[comp.ai.neural-nets] Does back-propagation work with a wider dynamic range...?

olky@vax5.CIT.CORNELL.EDU (05/18/89)

	Hi,

	I am working on various applications of NNs for learning control
	systems, adaptive learning etc. Now, I have a little problem...
	
	I would like to train a feedforward net with input-output patterns
	that have a wider dynamic range. For example the outputs of the net
	will vary , say, between -4.0 ,4.0 or for some cases you don't even
	know the range, because NN will be a part of a dynamic system with
	a certain degree of freedom. 

	So what I did? I modified the activation function for the output
	units and used f(x)=x, also made the necessary changes in the 
	error derivation where you need the derivative of f(x). Anyway
	I got very bad results, huge numbers in the order of billions.
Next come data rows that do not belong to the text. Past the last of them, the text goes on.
tetragonal Rb₅CuF₈ in I4̄ by ML-DFT-r2SCAN (remark: without LO-TO splitting) → highest Γ-point phonon frequency 465 cm-1
tetragonal Mg₂Be₃Te₅ in I4̄m2 by ML-DFT-r2SCAN (remark: without LO-TO splitting) → highest Γ-point phonon frequency 479 cm-1
triclinic K₃As₄OBr₂Cl₄F₇ in P1 by ML-DFT-HSE06 (remark: without LO-TO splitting) → highest Γ-point phonon frequency 803 cm-1
trigonal Ba₃Ta₂MoO₉ in P3̄m1 by ML-r2SCAN+U (remark: without LO-TO splitting) → highest Γ-point phonon frequency 752 cm-1
monoclinic La₂PdIrO₆ in P2₁/c by ML-r2SCAN+U (remark: without LO-TO splitting) → highest Γ-point phonon frequency 627 cm-1
monoclinic CaZnV₂O₇ in C2 by ML-DFT-r2SCAN (remark: without LO-TO splitting) → highest Γ-point phonon frequency 942 cm-1
monoclinic Ti₃GaFe₂O₈ in C2/c by ML-r2SCAN+U (remark: without LO-TO splitting) → highest Γ-point phonon frequency 672 cm-1
orthorhombic CuZnF₄ in I2₁2₁2₁ by ML-DFT-r2SCAN (remark: without LO-TO splitting) → highest Γ-point phonon frequency 542 cm-1
cubic AgOs₂Te₄ in Fd3̄m by ML-r2SCAN+rVV10 (remark: without LO-TO splitting) → highest Γ-point phonon frequency 216 cm-1
monoclinic Ba₂Ge₃O₈ in C2/m by ML-r2SCAN+U (remark: without LO-TO splitting) → highest Γ-point phonon frequency 715 cm-1
monoclinic Sc₂GeTe₄ in C2/m by ML-DFT-r2SCAN (remark: without LO-TO splitting) → highest Γ-point phonon frequency 241 cm-1
triclinic NS₂F in P1̄ by ML-r2SCAN+rVV10 (remark: without LO-TO splitting) → highest Γ-point phonon frequency 1370 cm-1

Output of a DFT surrogate for possibly hypothetical materials (not calculations).

ML-r2SCAN+rVV10 gives CoAl(110) on NbC(001) (remark: this method failed a lab check) a work of separation of 2.65 J/m².
ML-r2SCAN+rVV10 gives W(110) on SrVO₃(110) (remark: this method failed a lab check) a work of separation of 2.32 J/m².
ML-r2SCAN+rVV10 gives Ba(110) on TiO2(101) (anatase structure) (remark: this method failed a lab check) a work of separation of 1.72 J/m².
ML-r2SCAN+rVV10 predicts that Pd(111) on MoSi₂(101) (remark: this method failed a lab check) has a work of separation of 4.34 J/m².
ML-r2SCAN+rVV10 predicts that K(110) on B-terminated HfB₂(0001) (remark: this method failed a lab check) has a work of separation of 1.99 J/m².
ML-r2SCAN+rVV10 gives Pd(001) on SrO(001) (rock salt structure) (remark: this method failed a lab check) a work of separation of 1.20 J/m².
ML-r2SCAN+rVV10 predicts that Sn(100) on LaAlO3(10−14) (rhombohedral perovskite structure) (remark: this method failed a lab check) has a work of separation of 0.75 J/m².
ML-r2SCAN+rVV10 gives Ni(111) on VN(001) (remark: this method failed a lab check) a work of separation of 2.58 J/m².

Estimates, from a fitted model

Right, the ML-estimated formation enthalpy of LaMn is 0.10 eV/atom.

Estimates, from a fitted model

For each compound: ML-estimated static permittivity; ML-estimated point of fusion [K]; ML-estimated high-frequency permittivity
Y(AlO2)3 = 10.4 2100 3.2
Li₁.₈₅Ag₀.₁₅O = 9.5 1300 3.0
Sr4Nb2O9 = 16.0 2200 3.8
Be₀.₀₆Mg₀.₉₄O [Fm3̄m] = 10.0 2700 3.0
Na₆WN₄ = 9.4 1100 3.8
Ag5(AsO4)Se = 11.7 950 6.0
Rb1.33Ag0.67MoO4 = 7.8 1000 3.2
LiMg0.91Cu0.09PS4 = 8.1 1000 4.4
TbCTaO₆ = 18.5 1800 3.8
CdTi₂O₅ = 23.4 1700 4.9
Co₂B₂PbO₆ = 10.7 1400 3.7
AgGeN [R3m] = 11.6 980 7.8
TeF = 14.5 570 6.0
Er₀.₇₅Nd₀.₂₅MnO₃ = 18.4 2000 5.3
TbAlBi₄O₉ = 43.6 1400 5.3
Li2SeSO6 = 6.5 750 2.7
YZn₃P₃ = 18.6 1500 11
CdFe3HgSb3Te14 = 43.4 860 22
NaB(WO₄)₂ = 12.4 1200 3.8
Eu₂NiO₄ = 16.1 1900 5.3
CaTi₄(AsO₄)₆ [R3̄] = 15.1 1300 3.6
ClNdS [P4/nmm] = 14.6 1600 5.5
Lu₂Mn₃Sn₃O₁₂ = 12.9 1900 3.9
Y₂GeSeO₇ = 10.9 1600 3.6
Ca₃MoO₆ [P2₁/c] = 20.8 2300 4.3
Na₂GeBr₂Cl₄ = 6.3 540 2.9
Zn3Sb2H2O9 = 11.6 1300 3.5
SrCr₂CuO₈ = 8.9 1200 4.2
LiMg₀.₉₄Zn₀.₀₆PO₄ = 7.2 1500 2.6
RbAgC₂O₅ = 6.8 740 2.7
LaInFeO₄ = 20.6 1900 4.6
Pb0.66Cd0.34F2 = 23.1 1000 3.0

Properties predicted by machine learning (not calculations).

[ML-r2SCAN+U] PtPoO4 (C2/c): average electron effective mass = 1.13 m_e
[ML-DFT-r2SCAN] cubic Ir (Fm-3m, cubic), dilute-limit Ru incorporation: dissolution energy from the elemental solute = -0.16 eV
[ML-DFT-HSE06] monoclinic As2O2Sr5 (Cc, monoclinic): predicted energy band gap = 1.92 eV
[ML-DFT-r2SCAN] cubic InN4Zr3 (Pm-3m, cubic), neutral N vacancy, N-rich: E_f = 1.47 eV
[ML-HSE06+SOC] AlGaN (Al content 18.75%)/In0.125Al0.375Ga0.5N heterostructure grown on In0.125Ga0.875N(0001) (remark: this method failed a lab check): valence-band offset (first layer minus the second layer) = 0.05 eV
[ML-r2SCAN+rVV10 with HSE06 band edges] Ru(0001) contact to GaTe monolayer (remark: this method failed a lab check): electron barrier height = 0.75 eV
[ML-DFT-r2SCAN] hexagonal Co3Ge2Sb (P6/mmm, hexagonal): shear modulus G = 91 GPa
[ML-DFT-r2SCAN] tetragonal C3CaMn4 (P4/mmm, tetragonal): electron-phonon resistivity at 300 K = 45.1 micro-ohm cm
[ML-r2SCAN+rVV10] amorphous Ge36Te17Se36S11 (remark: a learned potential made the glass): Young's modulus of elasticity = 20.4 GPa
[ML-r2SCAN+rVV10] Pm-3m CuAu3(110) on Pnnm In4Se3(010) (remark: this method failed a lab check): interfacial work of separation = 1.08 J/m^2
[ML-r2SCAN+rVV10] triclinic H5N11O2Te2 (P-1, triclinic): effective hole mass = 3.3 m_e
[ML-HSEsol] CsGdMgTe4Se2 (Cmcm): predicted energy band gap = 0.38 eV
[ML-DFT-r2SCAN] Zr2Ir6Cu (C2/m): shear modulus G = 122 GPa
[ML-r2SCAN+rVV10] tetragonal Ba8ISc5 (I-4, tetragonal): predicted energy band gap = 0.00 eV
[ML-DFT-r2SCAN] orthorhombic C2O6Sn (Cmcm, orthorhombic) (remark: without LO-TO splitting): top zone-centre optical mode = 1652 cm⁻¹
[ML-r2SCAN with HSE06 band edges] Ba2LaSbO6 (Fm-3m), Y on La's site, in the growth that favours it most (remark: further charges may be stable): defect formation enthalpy with the Fermi energy at midgap = -0.15 eV
[an ML model of a dielectric-dependent hybrid+SOC] NaSbO3/SrSnO3 heterostructure grown on Sr0.5Pb0.5Zr0.25Ti0.75O3(001) (remark: this method failed a lab check): conduction-band offset (second layer minus the first layer) = 1.51 eV
[ML-DFT-r2SCAN] orthorhombic Ag3CaIn3Y2 (Amm2, orthorhombic): shear modulus G = 30.4 GPa
[an ML model of a learned potential] amorphous (TiO2)0.644(SiO2)0.244(Sc2O3)0.111: density (d) = 3.72 g/cm³
[ML-HSE06+SOC] In0.9375Ga0.0625As/Hg0.125Cd0.8125Mg0.0625Se on Al0.5Ga0.5Sb(001) (remark: this method failed a lab check): conduction-band offset (second layer minus the first layer) = 0.27 eV
[ML-r2SCAN+rVV10 with HSE06 band edges] HfSe2 (P-3m1), interstitial Hf, in the growth that favours it most (remark: further charges may be stable): defect formation enthalpy with the Fermi energy at midgap = -1.09 eV
[ML-DFT-HSE06] triclinic Br6Cl6MoNi2Os (P1, triclinic): ion-clamped dielectric constant = 4.50
[ML-HSE06+SOC] Al0.25Ga0.75As0.5P0.5/SiSn (Sn content 9.375%) heterostructure grown on Sn(001) (remark: this method failed a lab check): valence-band offset (first layer minus the second layer) = -0.23 eV
[ML-DFT-r2SCAN] (110) orthorhombic C2O6Zr surface (Pbcn, orthorhombic): surface energy = 0.56 J/m^2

Values estimated by a neural network

When Zn5Sn3VN9 (P21) is calculated with ML-r2SCAN, the electronic part of the relative permittivity at the r²SCAN level is 7.3.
Estimates, from a fitted model

# ML-estimated bulk modulus [gigapascals]; ML-estimated volume per atom [Å³/atom]; ML-estimated Debye temperature [kelvins]; ML-estimated Young's modulus [GPa]
Cu₂Ta | 180 13.64 330 213
Fe1.969P0.0009N0.0178O3 | 210 10.13 580 214
Sc₂NiO₄ | 180 11.28 560 188
SmO₀.₀₆S₀.₉₄ | 62 22.8 260 98
NaOs2O6 | 160 12.41 350 187
Mn₂.₄₃Fe₀.₄₇Ca₀.₁₀₈Sr₀.₀₁₂Al₁.₉₈Si₃O₁₂ | 180 9.84 730 235
Re₂K₂S₅ | 25 24.3 190 35.2
YbCaSi₄N₇ | 180 11.22 690 291
Bi₂FeO₄ | 55 15.49 240 67
SiBa₃Te | 27 40.2 170 35.1
Nb₂Ta (Fd3̄m, No. 227) | 190 18.15 260 123
SnCsSN | 36 26.4 190 44.1
Rb2NiH4Se2O10 | 29 13.45 290 40.3
Fe₂As₃H₆C₂AlS₁₁ | 22 18.18 250 28.9
Sr₂NbLi | 18 35.6 160 20.0
Sn₀.₉Sb₀.₁Ag | 64 22.0 190 61
Fe₂₃C₆ | 170 10.10 400 180
LaAs5 | 48 24.0 240 67
CoYb₂S₄ | 73 21.2 260 80
CeC | 90 18.91 290 103
HoSb7Pt2 | 90 24.9 220 101
CaTi2ZnO6 | 160 10.95 560 207
ordered ZrSn₀.₅Ge₀.₅ | 120 20.5 330 155
TmNb3O9 | 150 12.15 460 182
MgTi₆SiC₄ (P6₃/mmc, No. 194) | 160 12.48 740 298
CdAl₁.₉Tl₀.₁Se₄ | 42 25.6 240 52
ScCsF₄ | 41 17.65 290 58
ErHS₂ | 52 19.24 260 63
Sc₀.₈₈Zr₀.₁₂F₃.₁ | 66 15.71 460 107
Mn2Mo3Si0.46O0.54 | 220 13.37 400 256
La₃.₇₅Nd₁.₂₅H₅O₁₇.₀₅ | 90 12.07 340 78
Cd(FeSb3)4 | 100 22.2 290 130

A fitted model's guesses for real and hypothetical materials (not calculations):

1. a-Zn0.53Sn0.29Te0.18O1.47: ML-r²SCAN+rVV10 (remark: a learned potential made the glass) Young's modulus E 92 GPa
2. amorphous Sb42In34Te24: ML-r²SCAN+rVV10 (remark: a learned potential made the glass) Young's modulus E 34.2 GPa
3. a-As28Sb6Se66: ML-r²SCAN+rVV10 (remark: a learned potential made the glass) Young's modulus E 14.9 GPa
4. amorphous Zr70Si23Ni7: ML-r2SCAN (remark: a learned potential made the glass; the modulus is about 15% above a fully relaxed glass's) Young's modulus E 106 GPa
5. a-Ti0.38La0.37Al0.15Si0.1O1.74: ML-r²SCAN+rVV10 (remark: a learned potential made the glass) Young's modulus E 96 GPa
6. amorphous Fe70P17Si8Y5 alloy: ML-r2SCAN (remark: a learned potential made the glass; the modulus is about 15% above a fully relaxed glass's) Young's modulus E 140 GPa
7. amorphous Al91Hf9 alloy: ML-r2SCAN (remark: a learned potential made the glass; the modulus is about 15% above a fully relaxed glass's) Young's modulus E 96 GPa
8. amorphous B36Ni55Sr9 alloy: ML-r2SCAN (remark: a learned potential made the glass; the modulus is about 15% above a fully relaxed glass's) Young's modulus E 118 GPa
9. a-Si0.68Mg0.24B0.08O1.72: ML-r²SCAN+rVV10 (remark: a learned potential made the glass) Young's modulus E 71 GPa
10. a-B–C–N–H (33 at.% B, 8 at.% C, 56 at.% N and 3 at.% H, 2.951 g/cm3): ML-r²SCAN+rVV10 (remark: a learned potential made the glass) Young's modulus E 426 GPa
11. a-Si0.56Sr0.25Ba0.19O1.56: ML-r²SCAN+rVV10 (remark: a learned potential made the glass) Young's modulus E 58 GPa
12. amorphous Sn27Mg27Ga24Zn22 oxide: ML-r²SCAN+rVV10 (remark: a learned potential made the glass) Young's modulus E 119 GPa
13. amorphous In31Se37Si32: ML-r²SCAN+rVV10 (remark: a learned potential made the glass) Young's modulus E 41.0 GPa
14. amorphous Ge21Te72S7: ML-r²SCAN+rVV10 (remark: a learned potential made the glass) Young's modulus E 19.4 GPa
15. amorphous B15Ni85 alloy: ML-r2SCAN (remark: a learned potential made the glass; the modulus is about 15% above a fully relaxed glass's) Young's modulus E 128 GPa
16. a-Ge17Sb48Se35: ML-r²SCAN+rVV10 (remark: a learned potential made the glass) Young's modulus E 27.9 GPa
17. a-Al0.5Si0.27La0.23O1.635: ML-r²SCAN+rVV10 (remark: a learned potential made the glass) Young's modulus E 95 GPa
18. amorphous Al56Si44 oxynitride with 25% N: ML-r²SCAN+rVV10 (remark: a learned potential made the glass) Young's modulus E 149 GPa
19. amorphous C91Te9: ML-r2SCAN (remark: a learned potential made the glass; the modulus is about 15% above a fully relaxed glass's) Young's modulus E 168 GPa
20. a-Ag18Ge50Te32: ML-r²SCAN+rVV10 (remark: a learned potential made the glass) Young's modulus E 44.9 GPa
21. a-Al0.93La0.07O1.5: ML-r²SCAN+rVV10 (remark: a learned potential made the glass) Young's modulus E 146 GPa
22. a-Si0.44Ti0.2B0.19Sr0.17O1.735: ML-r²SCAN+rVV10 (remark: a learned potential made the glass) Young's modulus E 60 GPa
23. a-C39Ca38H23 (2.169 g/cm3): ML-r²SCAN+rVV10 (remark: a learned potential made the glass) Young's modulus E 64 GPa
24. a-B68C6N26 (2.279 g/cm3): ML-r²SCAN+rVV10 (remark: a learned potential made the glass) Young's modulus E 263 GPa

lithiophosphate-type Li₃PO₄(110)/W(110) interface | ML-r2SCAN+rVV10 with HSE06 band edges | Ec − EF at the interface: 4.23 eV
bixbyite-type Y₂O₃(110)/Bi(0001) interface | ML-r2SCAN+rVV10 with HSE06 band edges | Ec − EF at the interface: 3.09 eV
ilmenite-type MgTiO₃(0001)/Ir(111) interface | ML-r2SCAN+rVV10 with HSE06 band edges | Ec − EF at the interface: 3.01 eV
fluorite-type CeO₂(111)/Cu₃Au(111) interface | ML-r2SCAN+rVV10 with HSE06 band edges | Ec − EF at the interface: 0.82 eV
Cu(111) on TiO2(110) (brookite structure) | ML-r2SCAN+rVV10 with HSE06 band edges | Ec − EF at the interface: 0.41 eV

	I used sigmoids at the output layer with arange 0 to 4.0, it didn't
	work...
	Then I tried a symmetric sigmoid with a range -2,2 , again nothing.
	Then I used this limited sigmoid for each layer, no results  again.

	In some papers people claim ,that they trained a net with a linear
	output activation function. How ? 
	I even bought PDP volume III to check their bp.c software. They used
	only the common 0-1 sigmoid. So I was disappointed, and a little 
	bit mad that I spent 30 bucks for it,(since I couldn't get
	reimbursed for this by my advisor..).

	At any rate , CAN smbdy help me with this situation? If anybody
	has worked on problems with wider dynamic ranges, suggestions
	are greatly appreciated...


							Kemal Ciliz
						olky@vax5.cit.cornell.edu
						mkciliz@cmx.npac.syr.edu

mkciliz@cmx.npac.syr.edu (M. Kemal Ciliz) (05/24/89)

        Hi again,

        Thanks to all who sent messages to me explaining possible
        cures to my problem...

        The problem was with the large constant(learning rate) I used
        in the gradient descent algorithm. I was using sth. like 0.3-0.5,
        which basicly caused the weights and consequently outputs to blow up.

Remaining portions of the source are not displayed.